Culinary Uses: Nowadays, Chileans use the plant’s stems everywhere from salads to ceviches to hearty stews. Cochayuyo can be chopped up and served fresh or dried and allowed to age.
Fun Fact: Curiously, although the scientific name for this kelp, Durvillaea antarctica has “Antarctica” in it, cochayuyo doesn’t appear near Earth’s southernmost continent. In 1892, scientists decided to name the genus in honor of Jules Dumont d’Urville, the French botanist and cartographer who explored Antarctica.
Q&A With Sam Norton of Heron Farms
Not long ago, relatively few Americans had heard of samphire, or sea beans. Since Sam Norton founded the world’s first vertical saltwater farm in 2020, in South Carolina, he’s managed to get these succulents in both homes and restaurants in 40 states.
Why do you think we should be eating more sea vegetables?
Currently, 98 percent of the water on the planet is salted. Of the 2 percent that’s fresh, half is locked up in glaciers and the rest we’re not using appropriately. Each year, there’s more saltwater and less freshwater. I think that fresh-water-free will be one of the most important product categories this century.
What do you mean when you say fresh-water-free?
Basically, we’re coming up with foods that can be made without access to fresh water. For example, if you fed a chicken on a diet of only halophytes and algae and gave it desalinated water, you could theoretically have a fresh-water-free chicken. It’s still early and people don’t necessarily see the need for this yet, but it’s going to become crucial.
There are thousands of species of halophytes, or salt-tolerant plants. Why focus on sea beans first?
We’ve grown probably between 50 and 75 different species just to see if we can get them to grow outside of the wild. There are many plants outside of Salicornia that people are thinking about.
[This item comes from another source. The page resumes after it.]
"Al", "Al", "Al", "As", "As", "As", "As", "As", "As", "Al", "Al", "Al", "Al", "Al", "Rh", "Rh", "Si", "Si", "Rh", "Rh", "Rh", "Rh", "Si", "Si", "Rh", "Rh", "Si", "Si", "Si", "Si", "Si", "Rh", "Si", "Rh", "Rh", "Rh", "Rh", "Rh", "Rh", "Rh", "Si", "Si", "Si", "Si", "Si", "Si", "Si", "Si", "Rh", "Rh", "Rh", "Rh", "Rh", "Rh"], "cartesian_positions_angstrom": [[-6.032, 5.13, -16.343], [-2.0, 2.258, -16.312], [-4.289, 10.034, -16.247], [-0.236, 7.206, -16.237], [-3.152, 4.294, -15.708], [0.765, 1.503, -15.664], [-4.17, 7.11, -15.248], [-0.231, 4.424, -15.157], [2.145, 6.183, -14.671], [-1.881, 6.534, -14.655], [1.969, 3.764, -14.647], [-2.012, 9.064, -14.588], [-3.594, 10.941, -14.035], [-4.463, 5.107, -13.981], [0.675, 8.039, -13.835], [-0.403, 2.42, -13.801], [-3.752, 8.126, -13.19], [-6.07, 6.937, -13.16], [-2.098, 4.332, -13.073], [0.061, 5.261, -12.865], [-1.346, 7.38, -12.342], [2.12, 6.742, -12.155], [1.578, 3.575, -12.03], [-4.069, 3.978, -11.802], [-4.141, 10.112, -11.799], [0.001, 5.572, -10.308], [-6.047, 7.208, -10.211], [-2.016, 7.03, -10.01], [-4.039, 5.706, -9.998], [1.997, 7.021, -9.789], [-3.957, 11.435, -9.774], [-6.038, 8.509, -8.064], [-1.98, 8.482, -8.035], [0.014, 4.284, -8.123], [-1.991, 2.925, -7.971], [-4.045, 4.274, -8.012], [-3.981, 9.859, -7.949], [-4.014, 5.676, -6.021], [-2.007, 7.095, -6.021], [-8.028, 5.676, -6.021], [-6.021, 7.095, -6.021], [0.0, 5.676, -6.021], [-2.007, 1.419, -6.021], [-2.007, 8.514, -4.014], [-4.014, 4.257, -4.014], [-6.021, 8.514, -4.014], [-4.014, 9.934, -4.014], [-2.007, 2.838, -4.014], [0.0, 4.257, -4.014], [-4.014, 5.676, -2.007], [-2.007, 7.095, -2.007], [0.0, 0.0, -2.007], [-6.021, 7.095, -2.007], [0.0, 5.676, -2.007], [-2.007, 1.419, -2.007], [-2.007, 8.514, 0.0], [-4.014, 4.257, 0.0], [-6.021, 8.514, 0.0], [-4.014, 9.934, 0.0], [-2.007, 2.838, 0.0], [0.0, 4.257, 0.0], [-4.014, 5.676, 2.007], [-2.007, 7.095, 2.007], [-8.028, 5.676, 2.007], [-6.021, 7.095, 2.007], [0.0, 5.676, 2.007], [-2.007, 1.419, 2.007], [-2.007, 8.514, 4.014], [-4.014, 4.257, 4.014], [2.007, 2.838, 4.014], [-4.014, 9.934, 4.014], [-2.007, 2.838, 4.014], [0.0, 4.257, 4.014], [-4.014, 5.676, 6.021], [-2.007, 7.095, 6.021], [-8.028, 5.676, 6.021], [-6.021, 7.095, 6.021], [0.0, 5.676, 6.021], [-2.007, 1.419, 6.021], [0.025, 4.224, 7.953], [-4.021, 9.907, 7.987], [-4.044, 4.213, 8.022], [-2.011, 2.889, 7.99], [-5.998, 8.482, 8.085], [-2.046, 8.47, 8.101], [-0.039, 5.873, 9.714], [-3.995, 11.433, 9.857], [-3.963, 5.708, 9.924], [2.012, 7.214, 10.075], [-5.987, 7.06, 10.171], [-2.032, 7.175, 10.22], [-0.056, 4.477, 11.648], [-4.433, 10.152, 11.873], [-4.102, 4.535, 12.274], [1.865, 6.264, 12.406], [-1.853, 3.337, 12.618], [-5.381, 6.761, 12.647], [-2.422, 6.846, 12.949], [1.53, 3.572, 13.162], [-0.164, 5.944, 13.805], [-4.107, 8.587, 13.819], [-3.996, 11.16, 13.978], [-0.146, 8.295, 14.061], [-1.66, 1.746, 14.541], [-5.627, 4.593, 14.565], [-2.748, 4.578, 14.61], [-6.746, 7.357, 14.653], [-0.403, 3.774, 15.235], [-4.386, 6.61, 15.319], [1.998, 4.585, 15.397], [-2.039, 7.446, 15.439], [-3.361, 9.377, 15.976], [0.615, 6.448, 16.014], [-4.378, 3.757, 16.447], [-0.376, 0.899, 16.434], [-2.074, 5.657, 17.018], [-2.011, 3.314, 17.017], [-6.103, 8.481, 17.021], [-6.013, 6.11, 17.059], [-4.503, 10.234, 17.805], [-0.484, 7.409, 17.82], [0.534, 4.593, 17.888], [-3.474, 7.424, 17.918], [-0.138, 1.74, 18.628], [-4.134, 4.56, 18.666], [1.646, 6.637, 18.689], [-2.363, 9.476, 18.683], [-5.302, 6.592, 19.249], [-1.304, 3.762, 19.24], [1.697, 3.725, 19.714], [-2.345, 6.525, 19.734], [-4.052, 11.339, 20.296], [-0.077, 8.476, 20.313], [-4.031, 8.981, 20.325], [-0.032, 6.104, 20.319], [-6.518, 7.398, 21.04], [-2.505, 4.524, 21.092], [-1.469, 1.734, 21.145], [-5.495, 4.591, 21.19]]}, "structure_relaxed_in_r2scan": {"lattice_angstrom": [[4.014, 5.676, 0.0], [-8.028, 5.676, 0.0], [-0.135, -3.37, 38.209]], "species": ["Rh", "Rh", "Si", "Si", "Si", "Si", "Si", "Si", "Si", "Rh", "Rh", "Si", "Rh", "Rh", "Rh", "Rh", "Rh", "Al", "Si", "Rh", "Al", "Al", "Al", "As", "As", "Al", "As", "As", "Al", "As", "Al", "Al", "Al", "As", "Al", "As", "As", "Al", "As", "Al", "As", "Al", "As", "Al", "As", "Al", "As", "Al", "As", "Al", "As", "Al", "As", "Al", "As", "Al", "As", "Al", "As", "Al", "As", "Al", "As", "Al", "As", "Al", "As", "Al", "As", "Al", "As", "Al", "As", "Al", "As", "Al", "As", "Al", "As", "As", "As", "As", "Al", "Al", "Al", "Al", "Al", "Al", "As", "As", "As", "As", "As", "As", "Al", "Al", "Al", "Al", "Al", "Rh", "Rh", "Si", "Si", "Rh", "Rh", "Rh", "Rh", "Si", "Si", "Rh", "Rh", "Si", "Si", "Si", "Si", "Si", "Rh", "Si", "Rh", "Rh", "Rh", "Rh", "Rh", "Rh", "Rh", "Si", "Si", "Si", "Si", "Si", "Si", "Si", "Si", "Rh", "Rh", "Rh", "Rh", "Rh", "Rh"], "cartesian_positions_angstrom": [[-6.032, 5.091, -16.326], [-1.976, 2.228, -16.309], [-4.277, 10.005, -16.254], [-0.226, 7.175, -16.241], [-3.117, 4.273, -15.677], [0.775, 1.479, -15.668], [-4.155, 7.073, -15.255], [-0.224, 4.417, -15.138], [2.179, 6.156, -14.69], [-1.883, 6.474, -14.651], [1.975, 3.72, -14.63], [-1.975, 9.013, -14.618], [-3.592, 10.914, -14.031], [-4.474, 5.06, -13.972], [0.647, 8.035, -13.873], [-0.4, 2.384, -13.813], [-3.706, 8.124, -13.187], [-6.035, 6.942, -13.232], [-2.073, 4.326, -13.104], [0.076, 5.255, -12.842], [-1.331, 7.357, -12.351], [2.12, 6.718, -12.178], [1.537, 3.569, -11.98], [-3.993, 3.96, -11.793], [-4.159, 10.102, -11.815], [-0.002, 5.57, -10.299], [-6.064, 7.234, -10.178], [-2.009, 7.041, -9.997], [-4.051, 5.741, -10.03], [1.974, 7.044, -9.804], [-3.991, 11.45, -9.782], [-6.049, 8.523, -8.042], [-1.982, 8.502, -8.033], [0.005, 4.295, -8.101], [-2.001, 2.931, -7.976], [-4.048, 4.298, -8.026], [-3.989, 9.873, -7.949], [-4.014, 5.676, -6.021], [-2.007, 7.095, -6.021], [-8.028, 5.676, -6.021], [-6.021, 7.095, -6.021], [0.0, 5.676, -6.021], [-2.007, 1.419, -6.021], [-2.007, 8.514, -4.014], [-4.014, 4.257, -4.014], [-6.021, 8.514, -4.014], [-4.014, 9.934, -4.014], [-2.007, 2.838, -4.014], [0.0, 4.257, -4.014], [-4.014, 5.676, -2.007], [-2.007, 7.095, -2.007], [0.0, 0.0, -2.007], [-6.021, 7.095, -2.007], [0.0, 5.676, -2.007], [-2.007, 1.419, -2.007], [-2.007, 8.514, 0.0], [-4.014, 4.257, 0.0], [-6.021, 8.514, 0.0], [-4.014, 9.934, 0.0], [-2.007, 2.838, 0.0], [0.0, 4.257, 0.0], [-4.014, 5.676, 2.007], [-2.007, 7.095, 2.007], [-8.028, 5.676, 2.007], [-6.021, 7.095, 2.007], [0.0, 5.676, 2.007], [-2.007, 1.419, 2.007], [-2.007, 8.514, 4.014], [-4.014, 4.257, 4.014], [2.007, 2.838, 4.014], [-4.014, 9.934, 4.014], [-2.007, 2.838, 4.014], [0.0, 4.257, 4.014], [-4.014, 5.676, 6.021], [-2.007, 7.095, 6.021], [-8.028, 5.676, 6.021], [-6.021, 7.095, 6.021], [0.0, 5.676, 6.021], [-2.007, 1.419, 6.021], [0.023, 4.212, 7.939], [-4.006, 9.888, 7.968], [-4.041, 4.206, 8.01], [-2.009, 2.879, 7.999], [-5.994, 8.477, 8.098], [-2.038, 8.452, 8.108], [-0.036, 5.847, 9.718], [-3.975, 11.406, 9.844], [-3.955, 5.69, 9.928], [2.033, 7.143, 9.993], [-5.971, 7.05, 10.164], [-2.028, 7.157, 10.222], [-0.018, 4.397, 11.61], [-4.419, 10.182, 11.892], [-4.138, 4.521, 12.312], [1.873, 6.343, 12.378], [-1.799, 3.527, 12.811], [-5.422, 6.752, 12.697], [-2.418, 6.862, 13.014], [1.558, 3.624, 13.184], [-0.135, 5.923, 13.801], [-4.131, 8.551, 13.836], [-4.022, 11.185, 13.997], [-0.118, 8.308, 14.04], [-1.676, 1.77, 14.546], [-5.65, 4.627, 14.564], [-2.815, 4.709, 14.726], [-6.796, 7.388, 14.689], [-0.394, 3.787, 15.278], [-4.391, 6.63, 15.34], [2.043, 4.629, 15.406], [-1.96, 7.536, 15.448], [-3.387, 9.404, 15.968], [0.632, 6.494, 16.031], [-4.408, 3.731, 16.452], [-0.383, 0.9, 16.448], [-2.072, 5.662, 16.994], [-2.015, 3.282, 17.02], [-6.066, 8.499, 17.018], [-6.019, 6.128, 17.057], [-4.503, 10.246, 17.834], [-0.507, 7.4, 17.87], [0.53, 4.586, 17.864], [-3.49, 7.427, 17.882], [-0.134, 1.737, 18.634], [-4.138, 4.569, 18.646], [1.646, 6.614, 18.705], [-2.357, 9.451, 18.687], [-5.296, 6.606, 19.242], [-1.29, 3.76, 19.23], [1.689, 3.714, 19.702], [-2.343, 6.524, 19.715], [-4.045, 11.331, 20.285], [-0.071, 8.474, 20.294], [-4.03, 8.963, 20.32], [-0.04, 6.077, 20.339], [-6.521, 7.399, 21.047], [-2.512, 4.517, 21.076], [-1.476, 1.727, 21.126], [-5.507, 4.609, 21.18]]}}], "notes_on_the_results": {"notes": ["the search could add or remove atoms at the chemical potentials given, as if from a reservoir, and the interface energy includes what that gained; had the two crystals been their only source, with pure elements left over, the same cells would give 1.94 J/m², or less if those elements reacted in turn"]}, "run_times": ["structure search with the learned potential PET-MAD, 3 runs (139 to 194 atoms): 717 to 1,599 s each on 16 vCPUs (AMD EPYC).", "r²SCAN relaxation in our DFT code, 3 runs (139 to 194 atoms): 105 to 349 s each on 16 vCPUs (AMD EPYC).", "r²SCAN single point in our DFT code (194 atoms): 843 s on 16 vCPUs (AMD EPYC).", "r²SCAN single point in our DFT code, 2 runs (139 to 192 atoms): 153 to 203 s each on 16 vCPUs (AMD EPYC)."]}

We call it a model species, though, because it has commercially available seeds and it’s the most salt-tolerant.
You’ve mentioned that you’re working with other types of sea vegetables as well. What’s going on with those?
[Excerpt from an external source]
of selective deposition rightly (44%), where always saying “no selectivity” gets 25."], "members": [{"member": "Hf(NMe₂)₄ [tetrakis(dimethylamido)hafnium]", "note": "O–H* + Hf(NMe₂)₄ → O–Hf(NMe₂)₃* + HNMe₂. Its top is a constrained structure, and no saddle.", "r²SCAN+rVV10": -1.1, "rev-vdW-DF2": -0.74, "optB88-vdW": -1.22, "HSE06-D3(BJ)": -1.14, "ωB97M-V": -1.24}, {"member": "HfCl₄ [hafnium tetrachloride]", "note": "O–H* + HfCl₄ → O–HfCl₃* + HCl.", "r²SCAN+rVV10": -0.8, "rev-vdW-DF2": -0.54, "optB88-vdW": -0.81, "HSE06-D3(BJ)": -1.0, "ωB97M-V": -0.85}, {"member": "HfCp(NMe₂)₃ [(cyclopentadienyl)tris(dimethylamido)hafnium]", "note": "[C₄H₄N]* + HfCp(NMe₂)₃ → NMe₂* + [C₄H₄N]Hf(C₅H₅)(NMe₂)₂, where the inhibitor's group is in square brackets. Its top is a constrained structure, and no saddle.", "r²SCAN+rVV10": -0.14, "rev-vdW-DF2": 0.08, "optB88-vdW": -0.27, "HSE06-D3(BJ)": -0.18, "ωB97M-V": -0.35}], "agreement": {"margin": 0.1, "all methods": {"on_each_member's_sign": {"agree": 2, "disagree": 0, "too_close_to_tell": 1}, "on_each_pair's_order": {"agree": 3, "disagree": 0}}, "rev-vdW-DF2 against r²SCAN+rVV10": {"on_each_member's_sign": {"agree": 2, "disagree": 0, "too_close_to_tell": 1}, "on_each_pair's_order": {"agree": 3, "disagree": 0}, "mean_difference": 0.28, "mean_absolute_difference_as_percent_of_the_mean_size": 41.2, "mean_absolute_difference_in_changes_between_members_as_percent_of_their_mean_size": 14.6}, "optB88-vdW against r²SCAN+rVV10": {"on_each_member's_sign": {"agree": 3, "disagree": 0}, "on_each_pair's_order": {"agree": 3, "disagree": 0}, "mean_difference": -0.0867, "mean_absolute_difference_as_percent_of_the_mean_size": 12.7, "mean_absolute_difference_in_changes_between_members_as_percent_of_their_mean_size": 12.5}, "HSE06-D3(BJ) against r²SCAN+rVV10": {"on_each_member's_sign": {"agree": 3, "disagree": 0}, "on_each_pair's_order": {"agree": 3, "disagree": 0}, "mean_difference": -0.0933, "mean_absolute_difference_as_percent_of_the_mean_size": 13.7, "mean_absolute_difference_in_changes_between_members_as_percent_of_their_mean_size": 16.7}, "ωB97M-V against r²SCAN+rVV10": {"on_each_member's_sign": {"agree": 3, "disagree": 0}, "on_each_pair's_order": {"agree": 3, "disagree": 0}, "mean_difference": -0.133, "mean_absolute_difference_as_percent_of_the_mean_size": 19.6, "mean_absolute_difference_in_changes_between_members_as_percent_of_their_mean_size": 16.7}}}]}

We’re collaborating with NASA right now to determine the viability of halophytes in a lunar setting. NASA would like to have a lunar base. It just makes sense that astronauts feel better when they eat living plants. What most interested NASA was how much of a substrate can we substitute with the loose organic dirt on the moon. We found that halophytes, especially those that live in the most extreme environments, do better than glycophytes, the typical annual leafy greens.